In their heyday, when they were sailed off Newport in the successful Cup defenses of 1930, 1934 and 1937, these powerful, graceful racehorses were the most advanced sailing yachts ever built. Aluminum masts, moveable spreaders, rod rigging, quadrilateral headsails, the “Mae West” spinnaker — these were just a few of the innovations we take for granted today.

Only 10 were built — six in the United States and four in England — and only three originals survive. There are six in the world today, two more are under construction, and the plans for two others have been approved for building. It’s a treat to watch a pair of them taking to the race course on the very waters on which they gained their fame.
The stars of today’s show are the English yacht Velsheda, designed by Charles Nicholson and built in 1933 by Camper & Nicholson as a private yacht, and Ranger, an American entry designed by Studio Scanu, Reichel-Pugh and Fred Elliott (working with the original lines) and built in Denmark. Launched in 2004, Ranger is a replica of Harold Vanderbilt’s three-time Cup winner of the same name, designed by the flamboyant Starling Burgess and a young, studious Olin Stephens in 1937. Ranger has been called the best of the J Class; to Vanderbilt, she was the “Super J.”

Walking down the dock at Newport Shipyard, I am stunned by the sheer size of the yachts, by the number of crewmembers it takes to sail them, the enormous sails and the beautiful brightwork. But this is just backstage stuff; the real show is soon to begin. I got to see up close two of the five races in the June 15-19 series, which Ranger eventually won.
We board a 26-foot Contender driven by Michael DuPont and take our place among the variegated spectator fleet streaming into lower Narragansett Bay. Race preparations begin in unsettled weather. The competitors come out under tow. Ranger is accompanied by the vintage tender Bystander, which led the original Ranger out on these same waters 74 years ago. Then, like a theater curtain, a bank of Rhode Island fog descends. Castle Hill disappears, the Newport Bridge fades away, and Ranger and Velsheda, which have just cast off their tows, are swallowed up.
There’s an expectant pause and a good deal of weather speculation and peering into the haze. Then a vision of a sailing vessel emerges from the soup. With an actor’s sense of timing, Ranger comes ghost-like onto the stage — a long, lean hull from a different age dwarfed by a tall mast hung with a great triangle of canvas, gently curving away and holding the shape of the wind. Heads turn and hearts swell. I can feel everyone in the harbor rising as one to drink in the moment.
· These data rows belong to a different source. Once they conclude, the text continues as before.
Relaxed structures: Fm-3m NaCl(100) on R-3m CdCN2(01-12)

6 cells of NaCl(100) on 5 of CdCN2(01-12), with [01-3] along [4-3-11]; the film is strained by +0.6% and +0.1% in the plane and +0.1% along its normal. The learned potential PET-MAD placed the film on the substrate, for up to three pairs of terminations. DFT then relaxed up to 6 Å on each side of the interface, with the rest of the substrate held and the rest of the film rigid, and the same atoms of each slab alone.

The interface (35 C, 35 Cd, 42 Cl, 70 N and 42 Na atoms), relaxed in r2SCAN+rVV10:
224
Lattice="-7.0657 5.2726 0 -3.5329 -10.5452 0 0 0 50.4" pbc="T T F"
N -5.296 -8.666 6.726
N -8.829 -3.394 6.726
N -5.296 -3.394 6.726
N -1.763 -3.394 6.726
N -5.296 1.879 6.726
C -8.829 -4.569 7.038
C -5.296 -4.569 7.038
C -1.764 -4.569 7.038
C -5.296 0.704 7.038
C -1.764 0.704 7.038
Cd -7.062 -7.275 7.125
Cd -3.53 -7.275 7.125
Cd -7.062 -2.002 7.125
Cd -3.53 -2.002 7.125
Cd -7.062 3.27 7.125
N -8.83 -5.762 7.375
N -5.297 -5.762 7.375
N -8.83 -0.49 7.375
N -5.297 -0.49 7.375
N -1.764 -0.49 7.375
N -7.067 -7.413 9.477
N -3.534 -7.413 9.477
N -7.067 -2.14 9.477
N -3.534 -2.14 9.477
N -7.067 3.132 9.477
Cd -8.833 -5.924 9.814
Cd -5.3 -5.924 9.814
Cd -8.833 -0.651 9.814
Cd -5.3 -0.651 9.814
Cd -1.768 -0.651 9.814
C -3.533 -8.567 9.885
C -7.066 -3.294 9.885
C -3.533 -3.294 9.885
C -7.066 1.979 9.885
C -3.533 1.978 9.885
N -3.532 -9.723 10.292
N -7.065 -4.451 10.292
N -3.532 -4.451 10.292
N -7.065 0.822 10.292
N -3.532 0.822 10.292
N -8.832 -6.237 12.175
N -5.299 -6.237 12.175
N -8.832 -0.964 12.175
N -5.299 -0.964 12.175
N -1.766 -0.964 12.175
Cd -3.533 -10.007 12.651
C -5.299 -7.371 12.651
Cd -7.066 -4.734 12.651
Cd -3.533 -4.734 12.651
C -8.832 -2.098 12.651
C -5.299 -2.098 12.651
C -1.766 -2.098 12.651
Cd -7.066 0.538 12.651
Cd -3.533 0.538 12.651
C -5.299 3.175 12.651
N -5.299 -8.505 13.127
N -8.832 -3.232 13.127
N -5.299 -3.232 13.127
N -1.766 -3.232 13.127
N -5.299 2.04 13.127
N -3.533 -10.325 14.996
N -7.066 -5.053 14.996
N -3.533 -5.053 14.996
N -7.066 0.22 14.996
N -3.533 0.22 14.996
Cd -5.299 -8.823 15.472
C -7.066 -6.187 15.472
C -3.533 -6.187 15.472
Cd -8.832 -3.551 15.472
Cd -5.299 -3.551 15.472
Cd -1.766 -3.551 15.472
C -7.066 -0.915 15.472
C -3.533 -0.914 15.472
Cd -5.299 1.722 15.472
C -7.066 4.358 15.472
N -7.066 -7.321 15.948
N -3.533 -7.321 15.948
N -7.066 -2.049 15.948
N -3.533 -2.049 15.948
N -7.066 3.224 15.948
N -5.299 -9.142 17.818
N -8.832 -3.869 17.818
N -5.299 -3.869 17.818
N -1.766 -3.869 17.818
N -5.299 1.403 17.818
Cd -7.066 -7.64 18.293
Cd -3.533 -7.64 18.293
C -8.832 -5.003 18.293
C -5.299 -5.003 18.293
C -1.766 -5.003 18.293
Cd -7.066 -2.367 18.293
Cd -3.533 -2.367 18.293
C -5.299 0.269 18.293
C -1.766 0.269 18.293
Cd -7.066 2.905 18.293
N -8.832 -6.138 18.769
N -5.299 -6.138 18.769
N -8.832 -0.865 18.769
N -5.299 -0.865 18.769
N -1.766 -0.865 18.769
N -3.532 -7.937 20.64
N -3.544 2.589 20.644
N -7.018 -2.635 20.662
N -3.559 -2.629 20.679
N -7.073 2.6 20.656
C -7.036 -3.802 21.045
C -3.553 -3.802 21.043
C -3.541 -9.076 21.099
Cd -5.31 -6.479 21.101
Cd -8.853 -6.436 21.095
Cd -8.809 -1.167 21.079
Cd -5.291 -1.131 21.133
C -7.053 1.458 21.108
C -3.543 1.457 21.113
Cd -1.765 -1.175 21.156
N -7.061 -4.964 21.431
N -3.539 -4.973 21.4
N -3.548 -10.21 21.565
N -7.042 0.318 21.562
N -3.538 0.324 21.59
N -8.865 -1.372 23.427
N -8.777 -6.577 23.463
N -1.738 -1.407 23.536
N -5.333 -6.75 23.551
Cd -3.559 -5.201 23.717
Cd -7.057 -5.095 23.766
C -5.326 2.782 23.831
Cd -10.544 -5.164 23.922
N -5.268 -3.748 23.862
C -1.818 -2.584 23.911
C -8.818 -2.526 23.867
C -5.26 -2.533 23.871
N -5.269 -1.294 23.853
Cd -3.533 0.176 23.933
C -5.294 -7.905 23.985
Cd -7.128 0.128 23.953
N -5.407 1.626 24.183
N -8.765 -3.655 24.325
N -1.884 -3.745 24.289
N -5.263 -9.053 24.419
Cl -7.553 -0.31 26.741
Cl -9.5 -5.616 26.79
Na -8.536 -2.99 26.791
Na -6.725 2.328 26.837
Cl -3.987 -7.072 26.909
Na -1.455 0.833 26.924
Na -3.116 -4.44 26.97
Cl -5.911 -3.851 27.021
Cl -2.333 -1.835 27
Na -4.98 -1.21 26.978
Na -6.707 -6.479 27.084
Cl -4.073 1.471 27.059
Na -4.059 -7.219 29.701
Na -9.416 -5.523 29.678
Cl -3.17 -4.592 29.731
Na -5.867 -3.767 29.74
Cl -8.516 -2.885 29.673
Na -2.308 -1.936 29.725
Cl -4.998 -1.134 29.749
Na -7.622 -0.258 29.693
Cl -1.413 0.698 29.733
Cl -6.752 2.38 29.689
Cl -6.759 -6.401 29.772
Na -4.099 1.494 29.761
Cl -4.09 -7.261 32.507
Na -6.74 -6.382 32.507
Cl -9.389 -5.503 32.507
Na -3.207 -4.625 32.507
Cl -5.857 -3.746 32.507
Na -8.506 -2.867 32.507
Cl -2.324 -1.988 32.507
Na -4.973 -1.11 32.507
Cl -7.623 -0.231 32.507
Na -1.441 0.648 32.507
Cl -4.09 1.527 32.507
Na -6.74 2.405 32.507
Na -4.09 -7.261 35.285
Cl -6.74 -6.382 35.285
Na -9.389 -5.503 35.285
Cl -3.207 -4.625 35.285
Na -5.857 -3.746 35.285
Cl -8.506 -2.867 35.285
Na -2.324 -1.988 35.285
Cl -4.973 -1.11 35.285
Na -7.623 -0.231 35.285
Cl -1.441 0.648 35.285
Na -4.09 1.527 35.285
Cl -6.74 2.405 35.285
Cl -4.09 -7.261 38.064
Na -6.74 -6.382 38.064
Cl -9.389 -5.503 38.064
Na -3.207 -4.625 38.064
Cl -5.857 -3.746 38.064
Na -8.506 -2.867 38.064
Cl -2.324 -1.988 38.064
Na -4.973 -1.11 38.064
Cl -7.623 -0.231 38.064
Na -1.441 0.648 38.064
Cl -4.09 1.527 38.064
Na -6.74 2.405 38.064
Cl -6.737 -6.383 40.83
Cl -3.205 -4.625 40.83
Cl -8.504 -2.868 40.83
Cl -4.971 -1.11 40.83
Cl -1.438 0.648 40.83
Cl -6.737 2.405 40.83
Na -4.077 -7.256 40.86
Na -9.377 -5.498 40.86
Na -5.844 -3.741 40.86
Na -2.311 -1.983 40.86
Na -7.61 -0.225 40.86
Na -4.077 1.532 40.86
Na -6.734 -6.382 43.566
Na -3.201 -4.625 43.566
Na -8.501 -2.867 43.566
Na -4.968 -1.11 43.566
Na -1.435 0.648 43.566
Na -6.734 2.405 43.566
Cl -4.086 -7.263 43.672
Cl -9.385 -5.505 43.672
Cl -5.853 -3.748 43.672
Cl -2.32 -1.99 43.672
Cl -7.619 -0.233 43.672
Cl -4.086 1.525 43.672

The strained slab of Fm-3m NaCl(100) alone (42 Cl and 42 Na atoms), relaxed in r2SCAN+rVV10:
84
Lattice="-7.0657 5.2726 0 -3.5329 -10.5452 0 0 0 30.24" pbc="T T F"
Cl -4.086 -7.264 6.74
Cl -9.386 -5.505 6.744
Cl -5.853 -3.748 6.736
Cl -2.318 -1.99 6.736
Cl -7.62 -0.234 6.743
Cl -4.086 1.524 6.735
Na -6.731 -6.389 6.847
Na -3.198 -4.621 6.846
Na -4.967 -1.116 6.845
Na -1.437 0.652 6.847
Na -6.734 2.404 6.847
Na -8.5 -2.87 6.851
Na -4.084 -7.262 9.541
Na -9.39 -5.505 9.54
Na -5.857 -3.746 9.539
Na -2.32 -1.99 9.537
Na -7.621 -0.232 9.54
Na -4.09 1.526 9.541
Cl -6.739 -6.384 9.576
Cl -3.21 -4.626 9.575
Cl -8.506 -2.869 9.578
Cl -4.971 -1.11 9.574
Cl -1.443 0.645 9.575
Cl -6.74 2.404 9.575
Cl -4.093 -7.26 12.34
Na -6.742 -6.381 12.34
Cl -9.392 -5.503 12.34
Na -3.209 -4.624 12.34
Cl -5.859 -3.745 12.34
Na -8.509 -2.866 12.34
Cl -2.326 -1.988 12.34
Na -4.976 -1.109 12.34
Cl -7.625 -0.23 12.34
Na -1.443 0.649 12.34
Cl -4.093 1.527 12.34
Na -6.742 2.406 12.34
Na -4.093 -7.26 15.119
Cl -6.742 -6.381 15.119
Na -9.392 -5.503 15.119
Cl -3.209 -4.624 15.119
Na -5.859 -3.745 15.119
Cl -8.509 -2.866 15.119
Na -2.326 -1.988 15.119
Cl -4.976 -1.109 15.119
Na -7.625 -0.23 15.119
Cl -1.443 0.649 15.119
Na -4.093 1.527 15.119
Cl -6.742 2.406 15.119
Cl -4.093 -7.26 17.898
Na -6.742 -6.381 17.898
Cl -9.392 -5.503 17.898
Na -3.209 -4.624 17.898
Cl -5.859 -3.745 17.898
Na -8.509 -2.866 17.898
Cl -2.326 -1.988 17.898
Na -4.976 -1.109 17.898
Cl -7.625 -0.23 17.898
Na -1.443 0.649 17.898
Cl -4.093 1.527 17.898
Na -6.742 2.406 17.898
Na -4.08 -7.255 20.693
Cl -6.74 -6.382 20.664
Na -9.379 -5.497 20.693
Cl -3.207 -4.624 20.664
Na -5.846 -3.74 20.693
Cl -8.506 -2.867 20.664
Na -2.313 -1.982 20.693
Cl -4.973 -1.109 20.664
Na -7.613 -0.225 20.693
Cl -1.441 0.648 20.664
Na -4.08 1.533 20.693
Cl -6.74 2.406 20.664
Na -6.737 -6.381 23.4
Na -3.204 -4.624 23.4
Na -8.503 -2.866 23.4
Na -4.97 -1.109 23.4
Na -1.437 0.649 23.4
Na -6.737 2.406 23.4
Cl -4.089 -7.262 23.506
Cl -9.388 -5.505 23.506
Cl -5.855 -3.747 23.506
Cl -2.322 -1.989 23.506
Cl -7.621 -0.232 23.506
Cl -4.089 1.526 23.506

It’s like that all day. On leg after leg, DuPont puts our photo boat close to the action, under the shadow of the spinnakers at times. I am left gaping, speechless, shaking my head at the power and scale, the grace and balance of these yachts.
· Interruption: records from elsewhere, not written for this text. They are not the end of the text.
Relaxed structures from a DFT study of B on W's site in WO3 (P21/c)

They can include metastable forms and reference structures, such as a clean host or a free molecule. Learned potentials proposed many of the starting structures, and made any amorphous part.

A periodic cell (BO120W39, charge +1), relaxed in r2SCAN:
160
Lattice="5.0934 -10.3897 7.7434 -10.3788 -5.1948 -7.7494 5.4774 -10.3897 -7.7316" pbc="T T T"
B -4.674 -14.289 -12.9
O -3.968 -14.58 -11.722
O -0.952 -16.551 -11.558
O -6.305 -11.373 -11.56
O -2.601 -12.829 -9.996
O 0.02 -18.398 -9.881
O -2.567 -18.011 -9.943
W -3.763 -14.199 -9.933
W 1.574 -14.186 -9.936
O -5.281 -13.204 -9.867
O 0.02 -13.208 -9.898
O -2.26 -15.414 -9.578
O -2.214 -20.622 -9.458
O -2.237 -10.238 -9.479
W -1.048 -22.006 -9.381
W -1.041 -16.793 -9.432
O -4.843 -15.794 -9.397
O 0.457 -15.774 -9.413
W -6.368 -11.582 -9.4
W -1.052 -11.622 -9.409
O -4.842 -10.598 -9.418
O -7.526 -10.191 -9.45
O -3.723 -13.951 -7.866
O 1.54 -19.196 -7.767
O 1.538 -13.947 -7.784
O -3.749 -8.776 -7.803
O -1.151 -22.394 -7.667
O -1.15 -17.149 -7.715
O -6.455 -11.981 -7.693
O -1.154 -12.012 -7.703
O 4.167 -11.943 -7.655
O -6.394 -6.808 -7.713
W -3.817 -14.362 -6.151
W 1.474 -19.599 -6.06
O -2.661 -15.748 -6.068
O -0.042 -15.372 -6.054
O 5.237 -15.386 -6.06
W 1.487 -14.345 -6.073
O -5.35 -10.17 -6.064
O -0.116 -10.176 -6.055
W 1.411 -9.179 -6.082
W -3.828 -9.15 -6.087
O -7.807 -5.154 -6.132
O -5.25 -4.994 -6.051
O 2.649 -21.002 -6.013
O -0.009 -20.667 -6.046
O 2.637 -15.755 -6.043
O -2.682 -10.56 -6.032
O 2.568 -10.569 -6.019
O 5.136 -10.078 -5.868
O -2.293 -18.345 -5.561
O 0.374 -18.001 -5.596
O -2.337 -13.167 -5.57
O -4.911 -12.767 -5.639
O 0.344 -12.771 -5.576
O 5.614 -12.776 -5.56
O -7.679 -7.818 -5.594
O -4.913 -7.573 -5.602
O 0.366 -7.572 -5.576
O 3.207 -23.765 -5.496
O 0.285 -23.347 -5.483
W -1.205 -22.166 -5.526
O 2.979 -18.383 -5.544
W -1.123 -16.956 -5.546
W 4.128 -16.974 -5.531
O 2.947 -13.131 -5.546
W -1.171 -11.771 -5.523
W -6.412 -11.739 -5.535
W 4.138 -11.716 -5.497
O -2.318 -7.962 -5.544
O 2.922 -7.966 -5.525
W -1.163 -6.561 -5.524
W -6.418 -6.523 -5.546
O -3.923 -14.621 -4.003
O 1.393 -19.807 -3.921
O 1.401 -14.604 -3.921
O 6.682 -14.587 -3.914
O -3.899 -9.408 -3.916
O 1.372 -9.421 -3.909
O -3.856 -4.187 -3.912
O 4.078 -21.842 -3.849
O 4.088 -16.565 -3.824
O -1.187 -16.55 -3.835
O -6.42 -11.409 -3.81
O -1.227 -11.405 -3.802
O 4.066 -11.386 -3.776
O -1.194 -6.172 -3.811
W -3.919 -14.269 -2.307
W 1.36 -19.398 -2.209
W 6.642 -19.387 -2.203
O -0.179 -18.395 -2.177
O 5.113 -18.396 -2.178
O -2.782 -17.984 -2.2
O 2.515 -18.01 -2.198
O 7.815 -18.011 -2.193
W 1.364 -14.204 -2.212
W 6.649 -14.194 -2.202
O -0.178 -13.212 -2.162
O 2.511 -12.804 -2.194
W -3.922 -9.014 -2.207
W 1.357 -9.008 -2.205
O -0.175 -8.012 -2.151
O -2.769 -7.623 -2.185
O 2.506 -7.609 -2.199
W 1.344 -3.789 -2.202
O -2.757 -2.387 -2.176
O -5.419 -13.247 -2.06
O 5.117 -13.205 -2.14
O -2.797 -12.861 -2.115
O -0.187 -2.792 -2.147
O 5.544 -20.999 -1.694
O 8.159 -20.591 -1.69
W -1.242 -16.805 -1.671
W 4.044 -16.797 -1.658
O 0.263 -15.789 -1.684
O 5.56 -15.801 -1.676
O -2.445 -15.399 -1.682
O 2.865 -15.413 -1.711
W -1.248 -11.625 -1.657
O -5.013 -10.611 -1.663
O 0.251 -10.608 -1.66
O -2.428 -10.243 -1.707
O 2.852 -10.217 -1.677
W -1.243 -6.411 -1.659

The Newport J Class Regatta brought a crowd of people to the waterfront for a view of history, as represented by the 80-year-old Velsheda, and a look at the future of the class, which is embodied in Ranger. What is it that draws us to these fantastic creations of metal, wood, sailcloth and human endeavor?
Tradition? A respect for the past? An appreciation for things that are the best and biggest and brightest of their kind? Perhaps it is all of these.